**Exercise description**
Copy, from the entries below, each line where the word "moment" can be found.

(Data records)

[Start of section]

{"formula": "HfAu3", "sg": "Pmmn", "xc": "r2SCAN", "bulk modulus B0 [GPa]": 168}
{"formula": "Mg4 Ni5 Sb4", "sg": "R3m, rhombohedral", "xc": "r2SCAN+rVV10", "elongation of the crystal's equilibrium form": 1, "flatness of the Wulff polyhedron": 1.05, "Wulff area ratio A_{hkl}/A_total for the dominant form [%]": 33, "mean surface energy of the equilibrium morphology [J m⁻²]": 1.234, "energy of formation for a particle 5 nanometres in size [eV per atom]": -0.208, "sphericity of the Wulff shape": 0.95}
{"formula": "Ag5 Li8", "sg": "I-43m, cubic", "xc": "r2SCAN", "magnetic moment [μB per atom]": 0.00}
{"formula": "(NH3OH)2C4O4N10·H2O", "sg": "P-1", "xc": "r2SCAN+rVV10", "ΔHf [eV per atom]": -0.17}
{"formula": "Al2SiTe", "sg": "P-4m2", "xc": "r2SCAN+rVV10", "ΔHf [eV per atom]": -0.17}
{"formula": "N2 Sr1 Ti1", "sg": "P4/nmm, tetragonal", "xc": "HSE06", "theoretical bandgap [eV]": 1.96, "lab value": "band gap 1.63 eV (polycrystal, optical absorption edge)"}
{"formula": "TbFeO3", "sg": "Pnma", "xc": "r2SCAN+U+rVV10", "shear modulus G [GPa]": 93}
{"formula": "Hf1 Mg2 Sc2", "sg": "I4/mmm, tetragonal", "xc": "r2SCAN", "bulk modulus B0 [GPa]": 57}
{"formula": "Ir1 Se1 Sn1", "sg": "P2_1/c, monoclinic", "xc": "derived from HSE06, and from the study of doping limits (r2SCAN, against HSE06's band edges)", "doping-limit window width [eV]": 1.79}
{"formula": "Be2 Ce1 N1 Pt2", "sg": "I4/mmm, tetragonal", "xc": "r2SCAN", "remark": "the magnetic order is undecided", "largest atom-resolved magnetic moment [μB]": 0.97, "magnetic polarization J [T]": 0.15, "absolute DOS spin polarization at EF [%]": 16, "energy advantage of parallel spin alignment over the best alternative arrangement [meV per magnetic atom]": 0.0}
{"formula": "LaAsO4", "sg": "I41/a", "case": "(001) surface", "xc": "band alignment in G0W0 (on r2SCAN's bands)", "ionisation energy of the most stable surface (G₀W₀) [eV]": 8.85, "E_vac − E_CBM (G0W0, most stable face) [eV]": 1.08}
{"formula": "ordered CuGa0.5Al0.5Te2", "sg": "I-4, tetragonal", "xc": "r2SCAN", "shear modulus G [GPa]": 28, "Young's modulus [GPa]": 71}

[End of section]

**Problem solution**
{"formula": "Ag5 Li8", "sg": "I-43m, cubic", "xc": "r2SCAN", "magnetic moment [μB per atom]": 0.00}
{"formula": "Be2 Ce1 N1 Pt2", "sg": "I4/mmm, tetragonal", "xc": "r2SCAN", "remark": "the magnetic order is undecided", "largest atom-resolved magnetic moment [μB]": 0.97, "magnetic polarization J [T]": 0.15, "absolute DOS spin polarization at EF [%]": 16, "energy advantage of parallel spin alignment over the best alternative arrangement [meV per magnetic atom]": 0.0}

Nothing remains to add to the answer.